I fear death it haunts me.  All that I have done at times eats at me however at other times I am at peace with it all.  I know sometimes I am in my head because I regret different decisions.  Yes, I know I am loved and must let it all go however every decision seems to be one of fear.  I do think anxiety disorder rears its ugly head like a demon to say you are not going to be okay.  I know I can fight however I guess I have been sick that it has just worn me down along with the lack of sleep.  I am happy with my life however I do want more out of it not to be stale.  I feel like I am done I don’t have my drive and piss every woman I date off because I just like to chill and do not want  to sacrifice all that have been in my life just to have them.  They were there when all others abandoned me.  Most will roll your eyes an make the statement everyone feels like that.  I did have everyone tell me that I was being used for money and I lost it after losing numerous people and my city.  I want to enjoy my birthday but not scared I want to relax.  Most of my birthdays my energy is spent on everyone else till I get so drunk to the point I want it all to be the last or I stop drinking watching everyone around me enjoy while I am bored. 

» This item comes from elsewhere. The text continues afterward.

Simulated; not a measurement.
{"formula": "PbPdPaSe3", "space_group": "P2_1/m", "property": "relaxed structure and formation energy", "method": {"name": "r²SCAN+rVV10", "program": "dft", "known_error": "On compounds of Pa to Cm in our tests, with or without rVV10, it missed over 50 measured formation enthalpies by 0.07 to 0.08 eV per atom and 147 volumes by 2.2% on average. Its competing phases and elements may have used any of our builds. Put on one zero, their energies agreed within 0.13 meV per atom in nine of ten, but about one magnetic run in fifty ended in another state."}, "notes": ["The values with spin–orbit coupling rest on a further run, with no atom moved and the spins started along c. All the others leave it out. With Pa to Cm we haven't tested the coupling's effect on the formation energy against measurement, and it can differ much between functionals and between programs.", "The hull is built from a list of measured and predicted phases of these elements, in the same method. Most of those were relaxed by a learned potential and then loosely by DFT, which in a few left the potential's cell as it was.", "In our tests the cohesive energies of 22 transition metals missed by 0.4 eV per atom on average, and a compound carries its elements' errors in proportion.", "In our tests the cohesive energies of Th to Cm missed by up to 1 eV per atom.", "Without spin–orbit coupling, which lowers free atoms of Tl, Pb, Bi and Po, the cohesive energy is too high.", "A label such as Se1 counts that element's sites, in the structure's order.", "Our list of phases has no other structure of this formula, so none was compared.", "Few compounds of Pa have been made, so a missing competing phase is likelier than usual.", "A partly filled 5f shell has several states in r²SCAN, and a calculation can end in one that is up to 0.1 eV per atom above the lowest, with another gap and another ranking of the magnetic orders.", "The moments on protactinium are the spins alone, without the orbital moment, which opposes the spin and is usually as large or larger. The real moments on protactinium, and their order, may be quite different, or they may vanish.", "Protactinium has no stable isotope, so this crystal is radioactive.", "Its gap is called direct or indirect in the zone of the magnetic cell, which is twice as large as the crystal's primitive cell and folds its bands. r²SCAN puts the filled 5f levels of protactinium too high and the empty ones too low, so the real gap may be much wider than r²SCAN's.", "Its band edges weren't searched for again with spin–orbit coupling, so its gap with that may be too wide. Its two gaps alone don't show whether spin–orbit coupling has inverted the bands.", "With spin–orbit coupling a gap in r²SCAN+rVV10 is usually too narrow, unless the bands are inverted, so it needn't be nearer the real one than the gap without.", "r²SCAN+rVV10 can choose the wrong magnetic order, or give one to a crystal that really has none."], "caution": "Some of these results are doubtful; see the notes after them.", "structure": {"cell": {"a": 7.755, "b": 4.155, "c": 9.95, "beta": 102.4}, "sites": [["Pb", "2e", 0.1982, 0.25, 0.3346], ["Pd", "2e", 0.0538, 0.25, 0.6066], ["Pa", "2e", 0.6863, 0.25, 0.1596], ["Se", "2e", 0.071, 0.25, 0.8639], ["Se", "2e", 0.5775, 0.25, 0.859], ["Se", "2e", 0.7255, 0.25, 0.4461]], "relaxed_in": "r²SCAN+rVV10", "before_relaxation": {"source": "a calculated one from the Alexandria database", "space_group": "P2_1/m", "cell": {"a": 7.634, "b": 4.084, "c": 10.739, "beta": 104.53}, "sites": [["Pb", "2e", 0.1944, 0.25, 0.3594], ["Pd", "2e", 0.0943, 0.25, 0.6057], ["Pa", "2e", 0.6681, 0.25, 0.1621], ["Se", "2e", 0.0742, 0.25, 0.842], ["Se", "2e", 0.6017, 0.25, 0.8852], ["Se", "2e", 0.6821, 0.25, 0.4217]]}}, "values": {"formation_energy_eV_per_atom": -1.003, "energy_above_hull_meV_per_atom": 74, "cohesive_energy_eV_per_atom": 4.76, "band_gap_eV": 0.41, "gap_is_direct": false, "least_direct_gap_eV": 0.43, "density_g_per_cm3": 8.29, "volume_Å3_per_atom": 26.09, "magnetic_order": "antiferromagnetic", "kind_of_order_is_decided_in_this_method": true, "net_moment_μB_per_formula_unit": 0.0, "formation_energy_with_spin_orbit_eV_per_atom": -0.971, "band_gap_with_spin_orbit_eV": 0.21, "dimensions_of_bonding": 2, "is_polar": false, "nearest_neighbours_Å": {"Pd–Se": 2.53, "Pa–Se": 2.8, "Pb–Se": 2.98}, "neighbours": {"Pb": "6 Se (2 at 2.98, 2 at 3.29 and 2 at 3.53 Å) and 3 Pd (2 at 2.99 and 1 at 3.14 Å) [2 more Se at 4.00 to 4.05 Å]", "Pd": "4 Se (1 at 2.53, 1 at 2.70 and 2 at 2.81 Å), 2 Pd at 2.96 Å, 3 Pb (2 at 2.99 and 1 at 3.14 Å) and 2 Pa at 3.43 Å [PdSe₄ tetrahedron, uneven bonds, angles 95 to 116°]", "Pa": "6 Se at 2.80 to 2.93 Å and 2 Pd at 3.43 Å [PaSe₆ octahedron, angles 84 to 99°]", "Se1": "1 Pd at 2.53 Å, 2 Pa at 2.85 Å and 2 Pb at 3.29 Å", "Se2": "3 Pa (2 at 2.89 and 1 at 2.93 Å) and 2 Pb at 3.53 Å", "Se3": "3 Pd (1 at 2.70 and 2 at 2.81 Å), 1 Pa at 2.80 Å and 2 Pb at 2.98 Å"}, "shortest_distances_of_other_pairs_Å": {"Pb–Pa": 3.98}, "lowest_mixture_of_other_formulas": [{"formula": "Pa2Se5", "space_group": "C2/c", "share_of_atoms": 0.389, "formation_energy_eV_per_atom": -1.496, "structure_is_from": "Alexandria"}, {"formula": "Pd3Pb", "space_group": "Pm-3m", "share_of_atoms": 0.222, "formation_energy_eV_per_atom": -0.331, "structure_is_from": "the Materials Project"}, {"formula": "PbSe", "space_group": "Fm-3m", "share_of_atoms": 0.222, "formation_energy_eV_per_atom": -0.669, "structure_is_from": "the Materials Project"}, {"formula": "PaSe2", "space_group": "Pnma", "share_of_atoms": 0.167, "formation_energy_eV_per_atom": -1.637, "structure_is_by_analogy": true}], "energy_above_that_mixture_meV_per_atom": 74}, "notes_on_the_results": {"notes": ["DFT reaches this structure both by itself and after a learned potential has taken the relaxation's first steps. No distortion of lower symmetry was looked for, except any that an order of spins or orbitals brings, so the crystal may be unstable against one.", "Through its 6 Se, Pb shares faces with 2 Pb, edges with 3 Pd and 2 Pa, and corners with 2 Pd and 8 Pa. Through its 4 Se, Pd shares edges with 3 Pb, 2 Pd and 2 Pa, and corners with 2 Pb, 2 Pd (Pd–Se–Pd 95°) and 1 Pa. Through its 6 Se, Pa shares edges with 2 Pb, 2 Pd and 4 Pa, and corners with 8 Pb and 1 Pd.", "The strongest bonds, judged by their lengths, form layers, and the shortest contact between those is Pb–Se at 3.53 Å.", "The formation energy is relative to fcc Pb, fcc Pd (ferromagnetic in r²SCAN+rVV10, unlike the real metal; the moments lower that metal by about 10 meV per Pd atom), tetragonal Pa and trigonal Se.", "Against the structure on which the magnetic orders were first compared, the lowest one's relaxation strains the crystal by up to 2.6% and shifts atoms by up to 0.09 Å."]}, "run_times": {"relaxation_and_ground_state": ["The learned potential PET-MAD, first guess at the structure, which DFT may not use (12 atoms): 10 s on 4 vCPUs (AMD EPYC).", "r²SCAN+rVV10 single point, 2 runs (12 atoms, 30 k-points, spin-polarised): 28 s each on 4 vCPUs (Intel Xeon).", "r²SCAN+rVV10 single point, 19 runs (light settings): from 10 s (12 atoms, 120 k-points, spin-polarised) to 2.2 min (24 atoms, 60 k-points, spin-polarised) on 16 vCPUs, summing to 12 min.", "r²SCAN+rVV10 relaxation, 7 runs (spin-polarised): from 20 s (12 atoms, 48 k-points, 6 steps) to 3.7 min (24 atoms, 30 k-points, 9 steps) on 16 vCPUs, summing to 14 min.", "r²SCAN+rVV10 single point (24 atoms, 60 k-points, spin-polarised, light settings): 4.8 min on 16 vCPUs (Intel Xeon).", "r²SCAN+rVV10 single point with band energies, 4 runs (24 atoms, spin-polarised): from 65 s (24 k-points, bands at 14 k-points) to 5.7 min (150 k-points, bands at 45 k-points) on 16 vCPUs (Intel Xeon), summing to 15 min.", "r²SCAN+rVV10+SOC single point with band energies (24 atoms, 24 k-points, bands at 14 k-points): 4.3 min on 16 vCPUs (Intel Xeon).", "Together these used 14 vCPU-hours."]}}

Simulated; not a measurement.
{"formula": "C7H6AgF3N4O3S", "space_group": "P2_1", "property": "surface energy and band edges", "of": {"face": "(0 1 0)", "terminations": ["O, with O at 0.09 Å and S at 0.72 Å beneath it as cut", "F, with F at 0.10 Å and C at 0.79 Å beneath it as cut"]}, "method": {"name": "r²SCAN+rVV10 on a slab", "program": "dft"}, "notes": ["The cut breaks no bond between nearest neighbours.", "The slab's two sides differ, so its energy and stress are their means, and any pair of numbers is in the order of the terminations.", "The slab is bare and stoichiometric. A learned potential (PET-OMat) chose its cut.", "The remaining notes are on the crystal's structure and ground state.", "r²SCAN+rVV10 puts Cu's and Ag's filled d levels too high, so such a compound's gap is typically 0.6 to 1.1 eV too narrow, and can close."], "caution": "Some of these results are doubtful; see the notes after them.", "values": {"mean_surface_energy_J_per_m2": null, "ionisation_energy_eV": null, "electron_affinity_eV": null}, "structure": {"cell": {"a": 8.517, "b": 6.419, "c": 9.996, "beta": 90.56}, "sites": [["Ag", "2a", -0.0119, -0.0185, 0.2642], ["C", "2a", 0.0569, 0.4678, 0.1666], ["C", "2a", 0.0773, 0.4719, 0.4232], ["C", "2a", 0.0051, 0.9586, 0.6993], ["C", "2a", 0.0274, 0.964, 0.9549], ["C", "2a", 0.2123, 0.492, 0.1292], ["C", "2a", 0.162, -0.052, 0.6628], ["C", "2a", 0.4672, 0.3191, 0.7107], ["O", "2a", 0.2904, -0.0235, 0.1681], ["O", "2a", 0.4599, 0.669, 0.8397], ["O", "2a", 0.391, 0.1542, 0.3678], ["N", "2a", 0.0696, 0.4838, 0.9421], ["N", "2a", 0.022, 0.9731, 0.4746], ["N", "2a", 0.2151, 0.4998, -0.0046], ["N", "2a", 0.1668, -0.0436, 0.5288], ["H", "2a", 0.2023, 0.478, 0.4409], ["H", "2a", 0.1518, 0.949, 0.9735], ["H", "2a", 0.3084, 0.538, 0.9369], ["H", "2a", 0.3188, 0.5036, 0.1874], ["H", "2a", 0.268, -0.066, 0.7221], ["H", "2a", 0.2615, -0.0086, 0.4708], ["S", "2a", 0.4259, 0.0567, 0.2401], ["F", "2a", 0.3371, 0.3667, 0.641], ["F", "2a", 0.4437, 0.6954, 0.3653], ["F", "2a", 0.4249, 0.2109, 0.8194]], "relaxed_in": "r²SCAN+rVV10", "starting_structure": "a measured one from the Crystallography Open Database", "slab": {"atoms": 150, "thickness_A": 19.3, "surface_cell": {"a": 8.52, "b": 10.0, "gamma": 90.6}}}, "ground_state": {"method": "r²SCAN+rVV10", "program": "dft", "energy_above_hull_meV_per_atom": 297, "magnetic_order": "none"}, "notes_on_the_results": {"notes": ["As cut, the slab has an electric field inside, from a polar cut or from charge that passes between its sides, and it wasn't relaxed. Another termination of this face needn't have one. Such a field tilts a slab's levels, and makes its energy depend on its thickness. So its figures are unreliable, and none is given as a value.", "The remaining notes are on the crystal's structure and ground state.", "The crystal's relaxation moved far from the starting structure.", "Its volume ends 7% smaller than in the measured structure from which it began. The calculation leaves out thermal and zero-point expansion."], "on_the_method": {"known_error": "None applies, since it gives no value."}}, "run_times": {"this_property": ["The learned potential PET-OMat, first guess at the structure, which DFT may not use (50 atoms): 35 s on 4 vCPUs (AMD EPYC).", "The learned potential PET-OMat, screening and relaxations of candidate slabs, 8 runs: from 10 s (at most 128 atoms) to 23 min (at most 200 atoms, 8 faces) on 16 vCPUs, summing to 69 min.", "r²SCAN+rVV10 single point, 17 runs: from 12 s (50 atoms, 32 k-points) to 14 min (300 atoms, 18 k-points, cell with vacuum) on 16 vCPUs, summing to 34 min.", "r²SCAN+rVV10 relaxation in a fixed cell, 4 runs (6 k-points, cell with vacuum): from 1.7 min (100 atoms, 15 steps) to 2.4 min (150 atoms, 17 steps) on 16 vCPUs (AMD EPYC), summing to 8.1 min.", "r²SCAN+rVV10 single point with band energies, 4 runs: from 9 s (50 atoms, 12 k-points, bands at 1 k-point) to 2.0 min (150 atoms, 12 k-points, bands at 14 k-points, cell with vacuum) on 16 vCPUs (AMD EPYC), summing to 4.2 min.", "HSE06 single point with band energies (50 atoms, 12 k-points, bands at 3 k-points): 38 s on 16 vCPUs (AMD EPYC).", "HSE06 single point, 2 runs (100 atoms, cell with vacuum): 31 s (2 k-points) and 80 s (4 k-points) on 16 vCPUs (AMD EPYC).", "Together these used 31 vCPU-hours.", "These runs were for 6 cuts of its faces together."]}}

My friends have family and significant others that make their birthday special or ignore it all together.  I just nee to relax my mind for a minute and not fear death so much.  I have people that care but do they understand my fears are haunting me.  Why can not I relax at times and seize the day or in my peoples saying Let the Good Times Roll.  Instead I am neurotic and just scared, I know I am not a passive pussy however as of late my smile only returns every now and then like the McRib.  My friend is right I need to take days off work turn off the computer and just enjoy life and days off.  Who knows if I will throw a party or get drunk at the rodeo?  When I do that it is me at a table not having fun just sitting in my own mental juices watching people wonder what people will think if I just enjoy myself.  My exes would be angry because I never did that with them, I was just a wild child.  Well a stray dog her mom would say she couldn’t take the Louisiana out of me.  (She meant poor Coonass).  I am now just hiding in my shell like a turtle fearing the outside world will hurt me however others I feel like myself then battle sleep and the night.  What has happened to a man that once was king?  Where did he go?  Why does he only show up every now and then after which disappears like a dead-beat father.  I hope this birthday I can enjoy and not hate my life.  Hope everyone has a good night thanks for the time to vent.